Apple CEO Tim Cook Needs to Start Putting Out Fires

As the market prepares for Apple Inc.’s earnings on Thursday, all I can think is this: Chief Executive Officer Tim Cook has problems. Plenty of them.

The company dropped out of the $3 trillion valuation club this week, leaving Microsoft Corp. to stand alone, thanks to worries over China sales and a multitude of other headaches for the Cupertino-based company. There are at least half a dozen challenges that analysts and investors will most likely ask Cook to address.

Apple is staring down another quarter of underwhelming-at-best revenue

Revenue has declined for four consecutive quarters, the worst run since 2001. One more would make it the worst period since at least 1998, according to FactSet. The last time Apple updated investors, the company warned that revenue would be flat in the October-December quarter, saying iPad and wearables sales (i.e. the Apple Watch) would drop significantly. Still, analysts are expecting a modest revenue increase of 1% year-over-year in what is always Apple’s biggest quarter thanks to the introduction of a new iPhone model and holiday sales. Standing in its way is the continued uncertainty about sales in China. In January, Apple reduced the prices of several products in the country. Bloomberg Intelligence analysts felt this “reaffirmed expectations of a slowdown in the region.”

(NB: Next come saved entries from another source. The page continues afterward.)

Calculated properties

Co0.5Ir1.5Al9 [P21/c], substitutionally disordered alloy; r²SCAN; mixing enthalpy 3.7 meV per atom; regular-solution interaction parameter 0.110 eV per shared site; calculated density 5.37 g/cm³; (V − V_Vegard)/V_Vegard 0.1 %
Nb3Te0.5Pb0.5 [Pm-3n], substitutionally disordered alloy; r²SCAN; mixing enthalpy -32.1 meV per atom; regular-solution interaction parameter -0.514 eV per shared site; net spin magnetization 0.00 μB/atom; calculated density 9.91 g/cm³; (V − V_Vegard)/V_Vegard -0.1 %
In2.167Sc3.833WO12 [R-3], substitutionally disordered alloy; r²SCAN; mixing enthalpy 14.6 meV per atom; regular-solution interaction parameter 0.200 eV per shared site; calculated density 5.95 g/cm³; (V − V_Vegard)/V_Vegard 0.2 %
Ca0.9Sr0.1MoO4 [I41/a], substitutionally disordered alloy; r²SCAN; mixing enthalpy 2.2 meV per atom; regular-solution interaction parameter 0.146 eV per shared site; calculated density 4.32 g/cm³; (V − V_Vegard)/V_Vegard 0.0 %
Q: What does r2SCAN+rVV10 give for AlMeCl2 adsorbed on hydroxylated anatase TiO2(001), with 4.7 terminal OH per nm² (non-dissociative adsorption, θ = 0.78 nm⁻²) (remark: the real surface's reconstruction is left out)?
A: The Q$_{Bader}$(adsorbate), net is 0.06 e and the adsorption-induced vacuum level shift is 0.58 eV.

Task: estimate the RPBE ΔSCF on r2SCAN+rVV10 geometries result for an O atom (in CHO2; bonded to C, and to Ru of the surface) of reacted HCOOH (split into CHO2 (on Ru) and H (on Ru)) on bare Ru(0001) (coverage 0.99 per nm²) (remark: other products may be lower).
Answer: E$_B$(O 1s) (E$_F$ = 0, calibrated to one experimental line) 531.06 eV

The days are numbered for its 30% App Store tax

Ignoring the lessons of Microsoft’s disastrous antitrust battles in the 1990s, Cook has taken an antagonistic approach to responding to regulatory and court-ordered actions regarding the business model of its App Store.

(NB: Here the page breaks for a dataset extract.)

Computed values

* tetragonal AlAu₃Sr₂Ge₄ (P-4m2), +0.8% uniaxial strain parallel to [001]: MS-B86bl density of states within about 0.2 eV of the Fermi level 0.297 states/eV per atom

Since the store’s inception in 2008, Apple has taken a healthy 30% cut from transactions (with an exception here and there). But recently, large companies have started kicking up a fuss, arguing that Apple should either greatly lower that fee, allow them to offer different ways to pay, or make it possible for companies to have their own app stores, with their own rules, available alongside Apple’s official store in the iPhone and iPad.

In January, Apple was forced to comply with a US court order that directed Apple to allow app makers to direct users to alternative payment methods, which it duly did — though not without remarkably onerous terms that even Apple’s biggest cheerleaders, such as the tech commentator John Gruber, consider to be risky. In Europe, it is adopting a similar tactic — technically “complying” with EU demands on allowing alternative app stores, though certainly not with the spirit some had hoped.